As we've heard from Intel recently, the chipmaker expects a soft pricing environment to continue for the near future--the result of excess inventory and not enough orders.
System builders and resellers aren't traditionally big fans of soft pricing environments (or any environment that leads to uncertainty in pricing.) However, executives at direct PC maker Dell don't seem to be frowning.
Kevin Rollins, Dell's CEO, told investors at a Citigroup Smith Barney technology conference last week that falling component prices mean the Round Rock, Texas-based company could take its own pricing down even more. Smith Barney, in its own note to investors, reported it this way (registration required):
[Rollins] cited one-half percent per week declines in aggregate component prices during recent months. This represents the most favorable component environment that the company has enjoyed for more than a year. Specifically, [he] noted that flat-panel prices have resumed more normal declines and that early indications suggest little rise in DRAM pricing in connection with the DDR2 transition.
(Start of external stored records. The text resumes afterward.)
Simulation summary

Formula & Space group & Method & Rashba contribution to the spin texture at the conduction band edge (HSE06) [%] & ΔE$_{valley}$ (VBM, HSE06) [meV] & HSE06 lowest direct band gap minus fundamental band gap, both including spin–orbit coupling [eV] \\
\hline
Al$_{3}$Li$_{3}$K$_{6}$Sb$_{2}$As$_{4}$ & Ibam & HSE06 with spin-orbit coupling & 0.00 & 0.000 & 0.00 \\
K6Na3Al3Sb2As4 & Ibam & HSE06 with spin-orbit coupling & 0.00 & 0.000 & 0.09 \\
ThIn$_{2}$I$_{6}$ & P2$_{1}$/c & HSE06 with spin-orbit coupling & 0.00 & 0.000 & 0.07 \\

Rollins also told investors at the conference that he thought the pricing environment was--as Intel executives said--partly the result of inventory corrections after an aggressive buildup.
Regardless of the reason, some system builders and Tier 2 manufacturers have recently complained that the soft component pricing was combining with a Dell-HP price war in the PC space to ratchet up the pressure even more. With pricing now at a one-year low (according to Rollins) and Intel in line to reduce pricing on its Grantsdale chipset on Sept. 27, it looks to get worse before it gets better.